When the top quark decays, it transforms its very large mass into energy of the particles it produces. A top quark produced "at rest" in the laboratory will most of the time emit a bunch of particles in three very distinct directions: three "hadronic jets" that retain memory of the direction of the outgoing quarks emitted in the reaction chain t -> Wb -> qq'b, where q and q' are themselves the decay products of the W boson, and b is the quark directly descending from the top. On the other hand, a top quark produced with large momentum by a very energetic collision will result in those three jets getting closer together in angle, as taken together they also "remember" about the momentum of the top quark.

At the Tevatron, where top quarks were discovered, the energy of the proton-antiproton collisions yielding a pair of top quarks in the final state was just enough to be converted in the two heavy particles' mass: 173 GeV each, or 346 GeV in total; there was not much energy left to impart those two bodies with a large momentum. (The total energy of Tevatron collisions was 1.8 TeV -later upgraded to 1.96 TeV, but only a fraction of this is usually carried by the quark-antiquark pair which actually originates the top quark pair).
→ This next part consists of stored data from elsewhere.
Computed values

Pt3 Se4 Te2 (C2/m), (010)-oriented surface, slab thickness = 5.8 Å by r2SCAN+rVV10 (remark: doubtful: it includes the strain energy of another functional's geometry) → surface energy 1.05 J/m²
C1 Hf1 N1 Ti1 (P4/mmm), (110)-oriented surface, slab thickness = 4.4 Å by PET-OMat-S (machine-learned potential) → surface energy 1.45 J/m²
Hg3 S2 Te1 (P3m1), (11-20)-oriented surface, slab thickness = 4.4 Å by DFT-PBEsol (remark: doubtful: it includes the strain energy of another functional's geometry) → surface energy 0.20 J/m²
ordered In₀.₂₅Ga₀.₂₅Al₀.₅N (P3m1), (11-20)-oriented surface, slab thickness = 8.1 Å by DFT-PBE → surface energy 1.50 J/m²
ordered In₀.₅Ga₀.₅As (P3m1), (11-20)-oriented surface, slab thickness = 6.2 Å by PET-OMat-S+D3(BJ) (machine-learned potential) → surface energy 0.64 J/m²
lutetium osmium silicide (LuOs₂Si₂) (I4/mmm), (100)-oriented surface, slab thickness = 6.2 Å by DFT-PBEsol → surface energy 2.66 J/m²
cubic LaOF (F-43m), (110)-oriented surface, slab thickness = 4.1 Å by SevenNet-0+D3(BJ) (machine-learned potential) → surface energy 0.74 J/m²
Hg2ZnTe3 (Imm2), (010) surface, 20.6 Å film by PBE+D3 → surface energy 0.35 J/m²
zirconium nitride (ZrN) (P6₃/mmc), (10-10)-oriented surface, slab thickness = 11.0 Å by PBE+rVV10L (remark: doubtful: it includes the strain energy of another functional's geometry) → surface energy 1.85 J/m²
intermetallic TiAl (P-3m1), (10-10)-oriented surface, slab thickness = 10.2 Å by EAM (force field) → surface energy 1.09 J/m²
strontium silicide (SrSi) (Cmcm), (100)-oriented surface, slab thickness = 9.4 Å by DFT (LDA) → surface energy 1.05 J/m²
CsCl-type PtAl, (110)-oriented surface, slab thickness = 15.3 Å by DFT-PBE → surface energy 0.97 J/m²
intermetallic NiFe (P4/nmm), (100)-oriented surface, slab thickness = 7.5 Å by MACE-MPA-0 (machine-learned potential) → surface energy 2.60 J/m²
orthorhombic SrCuO₂, (001)-oriented surface, slab thickness = 7.8 Å by DFT-PBEsol → surface energy 0.86 J/m²
ordered Mg₀.₅Zn₀.₅Se (P3m1), (11-20)-oriented surface, slab thickness = 4.1 Å by DFT-PBE (remark: doubtful: it includes the strain energy of another functional's geometry) → surface energy 0.29 J/m²
B20 NiSi (P213), (001) surface, 4.5 Å film by r2SCAN+rVV10 (remark: doubtful: it includes the strain energy of another functional's geometry) → surface energy 1.29 J/m²
ordered ZnS₀.₈Te₀.₂ (I-4m2), (100)-oriented surface, slab thickness = 7.8 Å by PET-OMat-S (machine-learned potential) → surface energy 0.31 J/m²
rutile-type RuO₂, (001)-oriented surface, slab thickness = 6.2 Å by DFT-PBEsol → surface energy 1.97 J/m²
zirconium tungsten ruthenium silicide (Zr₃WRu₂Si₃) (Amm2), (010)-oriented surface, slab thickness = 5.9 Å by PET-OMAD-S (machine-learned potential) → surface energy 2.51 J/m²
trigonal LiNbO₃, (11-20)-oriented surface, slab thickness = 7.7 Å by AM05 (remark: doubtful: it includes the strain energy of another functional's geometry) → surface energy 1.17 J/m²
Mg3P2 (Pn-3m), (111) surface, 13.9 Å film by DFT-r2SCAN → surface energy 0.48 J/m²
ordered YSc₀.₅Al₀.₅N₂ (R3m), (11-20)-oriented surface, slab thickness = 6.6 Å by DFT-PBE → surface energy 1.71 J/m²
magnesium cadmium zinc oxide (MgCdZnO₃) (P2₁/m), (100)-oriented surface, slab thickness = 16.4 Å by BLYP (remark: doubtful: it includes the strain energy of another functional's geometry) → surface energy 1.54 J/m²
indium gallium aluminum phosphide (InGaAlP₃) (Cm), (010)-oriented surface, slab thickness = 4.0 Å by PET-OMat-S (machine-learned potential) → surface energy 0.58 J/m²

Calculated properties

| compound | space group | case | method | result |
|---|---|---|---|---|
| CoPt2Al4 | #166 | +2.4% (0001) biaxial strain | GGA-PBEsol | near-Fermi-level density of states (DOS, window half-width ≈ 0.2 eV) 0.199 states/eV per atom; strain energy 16.34 meV per atom; average in-plane stress (tensile positive) 7.332 GPa |
| MoNi | #51 | - | MS1 | near-Fermi-level density of states (DOS, window half-width ≈ 0.2 eV) 0.836 states/eV per atom; mean Fermi velocity ⟨vF⟩ 3.371 10⁵ m/s |
| BaPdO3 | #186 | - | evGW@r2SCAN | calculated minimum direct band gap 4.067 eV |
| Cd3ZnTe4 | #38 | -3% [100] uniaxial strain | HSE | largest Te–ligand distance in the first coordination shell 2.852 angstrom; average transverse strain 0.918 % |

Simulation summary

Ti2Nb5Pd (I4/mmm, tetragonal) by r2SCAN meta-GGA => a-axis lattice constant 6.598 Å, cell length c 6.303 Å, density 8.068 g/cc, mean nearest-neighbor separation 2.815 Å, avg. distance from Ti to its 8 NNs 2.815 Å
Sc5SnBi4 (I4/m), Pb substituting for Bi, 1 in 12 by r2SCAN meta-GGA => a-axis lattice constant 9.466 Å, cell length c 5.982 Å, mean dopant-site bond length (CN = 6) 3.003 Å, volume change per atom -0.190 %
Nb5Si3 (P63/mcm), Pb substituting for Si, 1 in 12 by r2SCAN meta-GGA => a-axis lattice constant 7.595 Å, cell length c 5.286 Å, mean dopant-site bond length (CN = 11) 2.920 Å, volume change per atom 2.236 %
ordered W0.25Mo0.75Se1.5Te0.5 (Cm, monoclinic) by r²SCAN+D3(BJ) => a-axis lattice constant 27.39 Å, cell length b 3.359 Å, cell length c 5.808 Å
Sr4Sn4O11 (Pm, monoclinic), As incorporated on the Sn sublattice (As_Sn) (5-fold site), 1 in every 8 substituted by r2SCAN meta-GGA => a-axis lattice constant 5.789 Å, cell length b 7.962 Å, cell length c 5.796 Å, mean dopant-site bond length (CN = 5) 2.047 Å, volume change per atom 0.483 %
CsRb2OsO4 (I-4m2) by r2SCAN meta-GGA => a-axis lattice constant 6.616 Å, cell length c 7.728 Å
Zn2TiO4 (Fd-3m, cubic), Cd incorporated on the Zn sublattice (Cd_Zn), 1 in every 8 substituted by r2SCAN meta-GGA => a-axis lattice constant 8.508 Å, mean dopant-site bond length (CN = 6) 2.241 Å, volume change per atom 2.585 %
Rb2PbSnF6 (R3, rhombohedral), Cl incorporated on the F sublattice (Cl_F) (next to 1 Sn), 1 in every 24 substituted by DFT (PBEsol) => a-axis lattice constant 6.875 Å, cell length c 15.41 Å, mean separation between the doped site and its nearest neighbour (NN) 2.798 Å, volume change per atom 2.763 %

Computed values

At the r²SCAN level, the Σ93 (825)[11-2] symmetric tilt grain boundary in fcc Al shows a closest Al-Al approach of 2.56 Å.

First-principles data

## Sr5Bi3 in P63/mcm, Pb substituting for Bi, 1 in 12
PBEsol results
N(E) within ~0.4 eV of E_F: 0.327 states/eV per atom

## MgV2O4 in P3m1, Mn substituting for V (site 6 of 6), 1 in 12
LDA results
N(E) within ~0.4 eV of E_F: 0.698 states/eV per atom
spin polarization P close to the Fermi level: 65.82 %
total magnetization of the cell: 24.01 Bohr magnetons
maximum site-projected spin moment: 3.735 Bohr magnetons

## Ca6RhPt in Amm2, neutral Ca interstitial, 24-atom cell
r2SCAN+SOC results
N(E) within ~0.4 eV of E_F: 0.601 states/eV per atom

## orthorhombic MgAu6Zn5 in Immm
HSE06 results
N(E) within ~0.4 eV of E_F: 0.198 states/eV per atom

At the LHC the situation is a bit different, as the 8 TeV of proton-proton collision energy allows for more boosted top quarks to be produced; and soon those 8 TeV will become 13 (the LHC is due to restart producing collisions in a month). Hence since a few years ago physicists have started to think at how to detect those boosted tops, which may produce three jets that "merge" into a single fat stream of hadrons. A very nice set of experimental tools capable of discern the substructure of fat jets has been devised, and nowadays we routinely "tag" boosted top quarks using them.

Now, a paper just released by Andrew Larkovski, Fabio Maltoni and Michele Selvaggi paves the way to the tagging of "hyper-boosted" top quarks. Top quarks produced with momenta of several TeV are expected in the collisions produced by a future circular collider. And it is precisely those very energetic collisions that may offer the chance of discovering new physics: like the small coin that falls from your pocket and rolls out to the darkest and most secluded spot on the floor, new physics hides in the corner - in our case, the highest-energy collisions.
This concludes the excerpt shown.